I’m working on a project(see details below) of usermode daemon which will run GPU drivers on linux. I do know how GPUs work(primarily AMD ones), I do know how PCI works, I do know how kernel and page tables work, I used GL a lot, and so on.
On the other side, your project needs “3D acceleration support”. My project can be exactly what you want, especially in case of multicore cpus. However, porting my code from linux to haiku may not be a trivial task.
For example, I reimplemented UIO driver, and it must be rewritten again for haiku. My daemon takes pieces of system memory and makes it available to both GPU and client processes. Some efforts may be needed to seamlessly integrate with existing vesa driver. At least tell it: hey, tell me video mode you want, don’t touch this PCI device without using my callbacks until I die, and I’ll give you a buffer in reward.

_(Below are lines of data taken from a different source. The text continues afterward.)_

Q: What does hybrid DFT (HSE06) give for orthorhombic InHgF5 [No. 63]?
A: The volume is 14.8 Å³ per atom.

Task: estimate the MACE-MPA-0+D3(BJ) (machine-learned potential) result for LiZnBO3 [P-1].
Answer: volume 10.3 Å³ per atom

Q: What does MACE-MPA-0 (machine-learned potential) give for wolframite-type zinc molybdate (-1.5% axial strain in the [001] direction) (remark: without LO-TO splitting)?
A: The top optical phonon is 818 cm⁻¹.
Measurements on unstrained ZnMoO4 (P2/c) find a highest zone-centre phonon of 878 cm⁻¹ (powder, FT-Raman).

Q: What does DFT-PBEsol give for rhombohedral AlAg2Sr [No. 160]?
A: The lowest optical phonon at the zone centre (negative if imaginary) is 64.74 cm⁻¹, the resistivity from phonons at 300 K (in the basal plane) is 12.22 μΩ cm, the resistivity from phonons at 300 K (along c) is 90.55 μΩ cm, the electron-phonon coupling constant λ is 0.522 and the electrons' mean free path at 300 K is 7.291 nm.

Task: estimate the DFT (r2SCAN) result for monoclinic AlB3PNAs2 [No. 8].
Answer: density 4.125 g/cm³, mean distance to the nearest neighbour 1.875 Å, lattice constant a 6.660 Å, lattice constant b 6.555 Å, lattice constant c 4.689 Å and β of the conventional cell 90.94 °

Task: estimate the r²SCAN+D3(BJ)-ATM result for orthorhombic InKRbF5 [No. 47] (remark: doubtful).
Answer: hole mass (harmonic mean over directions) 3.729 m_e

Q: What does DFT-PBEsol give for rhombohedral Al2YSc2N5 [No. 160]?
A: The energy of formation is -1.59 eV per atom.

Task: estimate the DD-RSH-CAM result for CsLiCu2Br4 [I222] (+1% uniaxial strain along [100]) (remark: doubtful: the differences between the cells may be largely numerical noise or rounding).
Answer: theoretical band gap 5.86 eV

Q: What does DFT-PBEsol give for VPd2Au [P4/mmm] (-0.75% uniaxial strain along [100])?
A: The lowest optical phonon at the zone centre (negative if imaginary) is 76.36 cm⁻¹.

Q: What does PBEsol+D4 give for tetragonal Al2NP [No. 115]?
A: The mean electron mass is 0.33 electron masses.

Q: What does rVV10 give for trigonal VTiS2Se2 [No. 164] (remark: without LO-TO splitting)?
A: The top optical phonon is 373 cm⁻¹.

Q: What does DFT (LDA) give for rhombohedral ordered Sr0.25Ba0.75S [No. 166] (remark: without LO-TO splitting)?
A: The top optical phonon is 260 cm⁻¹.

Another unix-specific task is communication with client process: I use unix sockets to pass a file descriptor to client. Workaround is needed!
Details: actually, my project is "opensource massively-non-parallel processor. It will be something like a lot of fused cpus on a chip with specialized units like hash map accelerators, atomic op processors, and texture io units. I consider it as sort of GPU. My gpu will need a driver, and that’s why I started learning about linux dri, and my findings were the reason why I decided to move the whole stuff to a separate daemon: undebuggable overcomplicated legacy shit.
Now I’m working on moving all drivers from kernel space to user space. Modern CPUs have lot’s of cores and games do not utilize them all. We can bind our daemon to a core(N-1th), boost it’s priority. As for interoperation with drivers - i do know how drivers work and I’m sure I can reuse existing Mesa code once for all GPUs. And no more bumblebee or optimus!